Re: [PATCH 1/3] mm/slub: fix the race between validate_slab and slab_free

From: Rongwei Wang <rongwei.wang@linux.alibaba.com>
To: Vlastimil Babka <vbabka@suse.cz>, Hyeonggon Yoo <42.hyeyoo@gmail.com>
Cc: David Rientjes <rientjes@google.com>,
	songmuchun@bytedance.com, Hyeonggon Yoo <42.hyeyoo@gmail.com>,
	akpm@linux-foundation.org, roman.gushchin@linux.dev,
	iamjoonsoo.kim@lge.com, penberg@kernel.org, linux-mm@kvack.org,
	linux-kernel@vger.kernel.org
Subject: Re: [PATCH 1/3] mm/slub: fix the race between validate_slab and slab_free
Date: Fri, 15 Jul 2022 16:05:29 +0800	[thread overview]
Message-ID: <aceab1c8-0c10-fa5f-da39-6820294494c4@linux.alibaba.com> (raw)
In-Reply-To: <faf416b9-f46c-8534-7fb7-557c046a564d@suse.cz>

On 6/17/22 5:40 PM, Vlastimil Babka wrote:
> On 6/8/22 14:23, Christoph Lameter wrote:
>> On Wed, 8 Jun 2022, Rongwei Wang wrote:
>>
>>> If available, I think document the issue and warn this incorrect behavior is
>>> OK. But it still prints a large amount of confusing messages, and disturbs us?
>>
>> Correct it would be great if you could fix this in a way that does not
>> impact performance.
>>
>>>> are current operations on the slab being validated.
>>> And I am trying to fix it in following way.

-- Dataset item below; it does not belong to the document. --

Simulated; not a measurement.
{"formula": "AgSbS2", "space_group": "C2/c", "property": "point defect", "of": {"defect": "Ag on Sb's site"}, "method": {"name": "HSE06 supercell at one k-point, with the atoms held where r²SCAN left them after a search in PBEsol, and corrected for its size", "program": "VASP 6.6.1, with our DFT code for the band gap and the permittivities, and pydefect 0.10.1 for the correction", "known_error": "This sort of defect wasn't checked systematically, but donors' levels deeper than 0.1 eV were 0.3 eV from measured ones on average, and anion vacancies' 0.5 eV."}, "notes": ["Charges from +2 to −4 were calculated, in a supercell of 80 atoms whose images lie 12.8 Å apart. There, at one mean-value k-point, away from Γ, VASP relaxed 20 defect structures with PBEsol, and then, with r²SCAN, the best at each charge that the defect held. A relaxation stops, often at its first step in the second functional, once it is predicted to gain under 4 meV more in the first or 8 meV in the second, and that gain is counted. One that runs out of steps may have up to 50 meV left. The size correction (after Kumagai and Oba) uses a static permittivity of 11 to 21 by axis.", "Where Ag has a partly filled d or f shell, its levels are less sure, since its structures and spins are r²SCAN's, and a hybrid too can misplace such a shell.", "Only the nearest neighbours are listed, so longer bonds may be left out.", "The remaining notes are on the crystal's structure and ground state.", "r²SCAN puts Cu's and Ag's filled d levels too high, so such a compound's gap is typically 0.6 to 1.1 eV too narrow, and can close."], "caution": "Some of these results are doubtful; see the notes after them.", "values": {"host_band_gap_eV": 2.12, "stable_charges": null, "transition_levels": [{"charges": "+1/0", "above_valence_band_eV": null, "below_conduction_band_eV": null}, {"charges": "0/-2", "above_valence_band_eV": null, "below_conduction_band_eV": null}]}, "structure": {"cell": {"a": 12.796, "b": 4.627, "c": 13.274, "beta": 98.65}, "sites": [["Ag", "4a", 0, 0, 0], ["Ag", "4e", 0, 0.4918, 0.25], ["Sb", "8f", 0.2451, 0.0244, 0.8722], ["S", "8f", 0.1087, 0.3075, 0.4142], ["S", "8f", 0.1439, 0.1522, 0.699]], "relaxed_in": "r²SCAN", "starting_structure": "a measured one from the Crystallography Open Database"}, "ground_state": {"method": "r²SCAN", "program": "our DFT code", "energy_above_hull_meV_per_atom": 0, "magnetic_order": "none"}, "notes_on_the_results": {"notes": ["VASP then ran HSE06 on four of the defect's structures and on the perfect cell, with the atoms held. Those are the states that were stable in r²SCAN or might become so, and the hybrid hasn't tested any other charge. The valence-band top is the perfect cell's highest level, moved by r²SCAN's step from its k-point to the true top, and the gap of 2.1 eV is HSE06's by our DFT code. These values leave out spin–orbit coupling, which narrows the ground state's gap by 0.03 eV.", "A carrier is widely spread in the hybrid. In so small a cell its exchange with itself and the size correction then make its level too deep, so that isn't settled.", "As the Fermi level rises through the gap, the defect's charge seems to go from +1 to 0, then −2. (+1/0) isn't settled, and came out 0.27 eV above the valence-band top and 1.85 eV below the conduction-band bottom. (0/−2) isn't settled: at a charge of −1, the search for a trapped hole found only one that has at most a quarter of its orbital on any one atom, and whose depth this method can't give. Such a carrier can still be a small polaron that one atom shares with its neighbours. By r²SCAN or r²SCAN+rVV10, with the self-interaction taken out, most that we examined had over two thirds of their orbital on seven atoms. Whatever that state's energy, the charges 0 and −2 cross 0.62 eV above the valence-band top and 1.50 eV below the conduction-band bottom. The charge of 0 may not be stable at all, since the state at a charge of −1 may lie lower.", "Counting from the valence-band top, the study from r²SCAN's energies, in the same gap, has (0/−2) unsettled at 0.58 eV.", "At a charge of −2, it has 3 S at 2.47 to 2.57 Å and 1 Ag at 2.98 Å, where Sb had 3 S at 2.45 to 2.53 Å, and lies 1.1 Å off the site. At a charge of 0, it has 3 S at 2.41 to 2.71 Å and 1 Ag at 2.85 Å, where Sb had 3 S at 2.45 to 2.53 Å (of which 1 S is now 3.40 Å away), and lies 1.5 Å off the site, and one Ag atom has moved 1.2 Å off its site. At a charge of +1, with one unpaired electron and 44% of the atoms' spin on one S and one Ag, it has 3 S at 2.39 to 2.72 Å and 1 Ag at 2.92 Å, where Sb had 3 S at 2.45 to 2.53 Å (of which 1 S is now 3.45 Å away), and lies 1.5 Å off the site, and one Ag atom has moved 1.3 Å off its site.", "At a charge of +1 a carrier has a wide orbital, which in so small a cell gains up to 0.07 eV too much by exchange with itself, so it may be bound that much less.", "The remaining notes are on the crystal's structure and ground state.", "Learned potentials relaxed some other structures of this formula and put them higher, and DFT didn't calculate them, so one may still be lower."]}, "run_times": {"this_property": ["Our DFT code, r²SCAN single point (16 atoms, 30 k-points): 12 s on 4 vCPUs (AMD EPYC).", "Our DFT code, HSE06 single point with band energies (16 atoms, 30 k-points, bands at 4 k-points): 2.3 min on 16 vCPUs (AMD EPYC).", "Our DFT code, r²SCAN single point with band energies (16 atoms, 60 k-points, bands at 4 k-points): 20 s on 4 vCPUs (AMD EPYC).", "Our DFT code, r²SCAN DFPT Γ-point phonons, permittivity and Born charges with their ground state (16 atoms, 40 k-points, further k-points of its own for the field's response): 3.3 min on 16 vCPUs (AMD EPYC).", "pydefect, finite-size charge corrections, 29 runs: 2 to 5 s each on 4 vCPUs, summing to 72 s.", "Its runs, timed or not, include those on the perfect crystal, and the semilocal search for the defect's structures."]}}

In a short, these changes only
>>> works under the slub debug mode, and not affects the normal mode (I'm not
>>> sure). It looks not elegant enough. And if all approve of this way, I can
>>> submit the next version.
>>
>>
>>>
>>> Anyway, thanks for your time:).
>>> -wrw
>>>
>>> @@ -3304,7 +3300,7 @@ static void __slab_free(struct kmem_cache *s,
>> struct
>>> slab *slab,
>>>
>>>   {
>>>          void *prior;
>>> -       int was_frozen;
>>> +       int was_frozen, to_take_off = 0;
>>>          struct slab new;
>>
>> to_take_off has the role of !n ? Why is that needed?
>>
>>> -       do {
>>> -               if (unlikely(n)) {
>>> +               spin_lock_irqsave(&n->list_lock, flags);
>>> +               ret = free_debug_processing(s, slab, head, tail, cnt, addr);
>>
>> Ok so the idea is to take the lock only if kmem_cache_debug. That looks
>> ok. But it still adds a number of new branches etc to the free loop.
> 
Hi, Vlastimil, sorry for missing your message long time.
> It also further complicates the already tricky code. I wonder if we should
> make more benefit from the fact that for kmem_cache_debug() caches we don't
> leave any slabs on percpu or percpu partial lists, and also in
> free_debug_processing() we aready take both list_lock and slab_lock. If we
> just did the freeing immediately there under those locks, we would be
> protected against other freeing cpus by that list_lock and don't need the
> double cmpxchg tricks.
enen, I'm not sure get your "don't need the double cmpxchg tricks" means 
completely. What you want to say is that replace cmpxchg_double_slab() 
here with following code when kmem_cache_debug(s)?

__slab_lock(slab);
if (slab->freelist == freelist_old && slab->counters == counters_old){
     slab->freelist = freelist_new;
     slab->counters = counters_new;
     __slab_unlock(slab);
     local_irq_restore(flags);
     return true;
}
__slab_unlock(slab);

If I make mistakes for your words, please let me know.
Thanks!
> 
> What about against allocating cpus? More tricky as those will currently end
> up privatizing the freelist via get_partial(), only to deactivate it again,
> so our list_lock+slab_lock in freeing path would not protect in the
> meanwhile. But the allocation is currently very inefficient for debug
> caches, as in get_partial() it will take the list_lock to take the slab from
> partial list and then in most cases again in deactivate_slab() to return it.
It seems that I need speed some time to eat these words. Anyway, thanks.
> 
> If instead the allocation path for kmem_cache_debug() cache would take a
> single object from the partial list (not whole freelist) under list_lock, it
> would be ultimately more efficient, and protect against freeing using
> list_lock. Sounds like an idea worth trying to me?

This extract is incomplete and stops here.